Not obvious parentage means the hero has no name and must acquire one through his own actions – Sétanta kills the forge hound and becomes Cú Chulainn, while later Celtic heroes, Finn and the Welsh, Gwion, gain their later names of brilliance and light. The significance of having no family means a concomitant feeling of standing alone – the hero can expect no aid in his quest for glory but at the same time no limits are placed on his ambitions for his name to live on, forever, on the lips of men.

Never accepted in his own country, the Iron Age hero must leave his comfort zone, undergoing training at the hands of learned druids or experienced warriors. Tests of physical prowess, – ability to jump or vault over a stick their own height, run barefoot through a forest without breaking a twig underfoot, defend against 9 men throwing spears, remove a thorn from his foot while running – must be passed, but the hero must also be erudite and knowledgeable about poetry. Strangers approaching the territory of a chieftain had to undergo single combat or compose a poem on the spot.

Cú Chulainn trained under the tutelage of the warrior woman, Scáthach, who presented the fearsome gae bolga to the hero, along with a warning of its consequent use. Beowulf sought out sea monsters before going on to defeating Grendel and its mother, Arthur trained under the venerable Sir Ector de Maris, all to achieve the fame they sought. Beowulf leaves for the court of Denmark; Tristan of Arthurian legend travels to Ireland from his native Cornwall.

Nowhere in the manuscripts is it ever suggested that Cú Chulainn is not from the kingdom of the Ulaidh (modern day Ulster in Northern Ireland) nevertheless, when all the fighting age men of the area are stricken with an ancient curse, Cú Chulainn alone is exempt. Like all his fellow outsiders, having no ties to hamper his actions, the hero inevitably becomes a force for disruption, change and catastrophe.

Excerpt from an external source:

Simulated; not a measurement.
{"formula": "Cu2HgSiTe2S2", "space_group": "C2", "property": "point defect", "of": {"defect": "Fe on Cu's site"}, "method": {"name": "r²SCAN supercell at one k-point, searched from several starting structures in PBEsol, corrected for its size, and set against HSE06's band edges", "program": "VASP 6.6.1, with our DFT code for the band edges and the permittivity, and pydefect 0.10.1 for the correction", "known_error": "Twenty-nine levels of Ti to Cu, nearly all in tetrahedral semiconductors, were 0.2 eV from measured ones on average, but both in gaps of over 3.5 eV were 0.8 too high; formation energies were 0.5 eV off for Schottky and Frenkel pairs, nearly all in halides, and a like calculation of neutral oxygen vacancies was 0.8 eV off."}, "notes": ["Charges from +3 to −1 were calculated, in a supercell of 48 atoms whose images lie 10.8 Å apart. There, at one mean-value k-point, away from Γ, VASP relaxed 25 defect structures with PBEsol, and then, with r²SCAN, the best at each charge that the defect held. A relaxation stops, often at its first step in the second functional, once it is predicted to gain under 4 meV more in the first or 8 meV in the second, and that gain is counted. One that runs out of steps may have up to 50 meV left. The size correction (after Kumagai and Oba) uses a static permittivity of 12.1 to 15.4 by axis, from our DFT code's perturbation theory with r²SCAN. That functional gives this crystal a direct gap of only 0.39 eV, so the permittivity is a rough one, from a coarse k-mesh that avoids the points of high symmetry.", "Where Fe has a partly filled d or f shell, its levels are less sure, since r²SCAN misplaces such a shell.", "Only the nearest neighbours are listed, so longer bonds may be left out.", "The remaining notes are on the crystal's structure and ground state.", "r²SCAN puts Cu's and Ag's filled d levels too high, so such a compound's gap is typically 0.6 to 1.1 eV too narrow, and can close."], "caution": "Some of these results are doubtful; see the notes after them.", "values": {"host_band_gap_eV": 1.01, "stable_charges": [1, 0], "transition_levels": [{"charges": "+1/0", "above_valence_band_eV": 0.82, "below_conduction_band_eV": 0.19}], "formation_energy_with_fermi_level_at_valence_band_top_eV": {"+2": 0.25, "+1": 0.12, "0": 0.95}, "formation_energy_with_fermi_level_in_mid_gap_eV": 0.63, "growth_for_these_energies": {"favours_the_defect": "most", "chemical_potentials_from_elements_at_0_K_eV": {"Fe": -0.29, "Cu": -0.03}, "in_equilibrium_with": ["the phases into which the crystal would decompose, in its place", "solid Cu₄Si from our own calculations", "solid SiS₂ from the Materials Project", "solid Cu₅Si₂S₇ (structure by analogy)", "solid FeSi₂ from the Materials Project"]}, "unpaired_electrons": {"+1": 4, "0": 3}, "capture_of_a_carrier": {"charge_before": 0, "captures": "hole", "zero_phonon_line_eV": 0.82, "relaxation_energy_eV": 0.12, "mean_phonon_energy_meV": null, "huang_rhys_factor": null, "classical_barrier_to_nonradiative_capture_eV": null, "emission_peak_if_radiative_eV": 0.7, "emission_width_at_300_K_eV": 0.19}}, "structure": {"cell": {"a": 12.314, "b": 5.816, "c": 5.8, "beta": 116.01}, "sites": [["Cu", "4c", 0.2499, 0, 0.3033], ["Hg", "2a", 0, 0.5007, 0], ["Si", "2b", 0, 0.0482, 0.5], ["Te", "4c", 0.1412, 0.7927, 0.861], ["S", "4c", 0.1261, 0.2376, 0.4032]], "relaxed_in": "r²SCAN", "starting_structure": "a calculated one from the Open Quantum Materials Database"}, "ground_state": {"method": "r²SCAN", "program": "our DFT code", "energy_above_hull_meV_per_atom": 76, "magnetic_order": "none"}, "notes_on_the_results": {"notes": ["Aligned by the mean electrostatic potential, HSE06's valence-band top lies 0.51 eV below r²SCAN's, and its conduction-band bottom 0.12 eV above r²SCAN's, whose gap is 0.39 eV with the supercell's settings. These values leave out spin–orbit coupling, which narrows the ground state's gap by 0.04 eV. Unless it is said below, a deep level stays put while those edges move, so its depth changes by that edge's shift.", "At a charge of +1, with four unpaired electrons and 90% of the atoms' spin on one Fe, it has 2 S at 2.34 Å and 2 Te at 2.65 to 2.68 Å, where Cu had 2 S at 2.30 Å and 2 Te at 2.60 Å. At a charge of 0, with three unpaired electrons and 95% of the atoms' spin on one Fe, it has 2 S at 2.33 Å and 2 Te at 2.62 Å, where Cu had 2 S at 2.30 Å and 2 Te at 2.60 Å.", "These energies put the crystal 76 meV per atom above its competing phases of other formulas, so it is taken as level with them, which narrows the chemical potentials' range or fixes them.", "At a charge of 0 the defect can capture a hole from the valence-band top, which frees 0.82 eV. The atoms then move, by 2.7 amu^½ Å in mass-weighted distance, and give 0.12 eV to phonons, so the emission peaks at 0.70 eV. Of that relaxation, 0.06 eV is the correction for the cell's size, mostly for the ions' polarisation beyond it. The motion and its forces are only those within the cell. They relax too little within the cell for the phonons' energy to be told from noise, but by a classical estimate the band is 0.19 eV wide at half its height at 300 K. As it came, that energy is 22 meV, for a Huang–Rhys factor of 5.5, which is only for information. The two states' parabolas cross 1.0 eV up, which is the classical barrier to capture without light. Any error in HSE06's gap passes into these energies. This isn't the light of a transition within Fe's own d or f shells, which wasn't calculated. With so little relaxation the barrier can't be told from noise either. In our tests in GaN, this method's emission peaks were 0.15 to 0.9 eV too low.", "With the Fermi level at the valence-band top, the formation energy is 1.76 eV at a charge of +3. By these runs that charge is never stable, and in a larger cell the defect may not keep it.", "No growth is in equilibrium with so unstable a crystal. Its own atoms' chemical potentials are on average 0.08 eV higher than those that are used, and one element's may be many times that, which would shift the formation energies, but not the levels."]}, "run_times": {"this_property": ["Our DFT code, r²SCAN single point (8 atoms, 48 k-points): 9 s on 4 vCPUs (AMD EPYC).", "Our DFT code, HSE06 single point with band energies (8 atoms, 75 k-points, bands at 2 k-points): 3.2 min on 16 vCPUs (Intel Xeon).", "Our DFT code, r²SCAN single point with band energies (8 atoms, 5×5×5 k-mesh, bands at 4 k-points): 17 s on 4 vCPUs (AMD EPYC).", "Our DFT code, r²SCAN DFPT permittivity and Born charges with their ground state (8 atoms, 50 k-points): 2.5 min on 16 vCPUs (AMD EPYC).", "Our DFT code, r²SCAN DFPT Γ-point phonons with their ground state (8 atoms, 50 k-points): 13 min on 16 vCPUs (Intel Xeon).", "pydefect, finite-size charge corrections, 28 runs: 2 to 3 s each on 4 vCPUs (AMD EPYC), summing to 71 s.", "Its runs, timed or not, include those on the perfect crystal, and any on an element, but not those behind its hull of competing phases."]}}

Heroes must claim their weapons forcibly or obtain them from supernatural forces – Lancelot receives his sword from the Lady of the lake, Beowulf discovers a sword in the lair beneath the lake, and Cú Chulainn smashes King Conor’s armoury before the king himself presented the nascent hero with his very own weapons while the youthful Arthur plucks the sword from the stone.cropped-img_0328_edited1.jpg

A tipping point occurs in all the lives of the heroes when the focus on honour and glory supersedes the needs or bonds of their society. Achilles rejects his mother’s help and chooses to die before the walls of Troy. Cú Chulainn hears the druid’s prophecy of bloody and glory but still chooses to seek the latter. This tipping point influences the remaining portion of the heroes’ life. Every further irrevocable action with the umbrella-like spear, the gae bolga, that Cú Chulainn accepts from the hands of Scáthach maintains or furthers the glorification of his name. Chulainn, in his killing fury, is just as prepared to slaughter his enemies as his compatriots once his battle fury descends upon him.

Mortal enemies of the heroes often involve demonic or supernatural forces as human weapons have little effect upon them, Achilles is dipped in the pool of immortality, Arthur is protected by the power of Excalibur and Cú Chulainn is unassailable when he is in his battle fury. The inevitable downfall of the hero is, therefore, always linked with the breaking of a vow or the forsaking of an oath. Arthur is killed at the hands of his illegitimate son, Cú Chulainn dies alone after breaking the taboos that ruled his life, Beowulf meets his demise by neglecting his role of kingship and acting as if he were still the hero.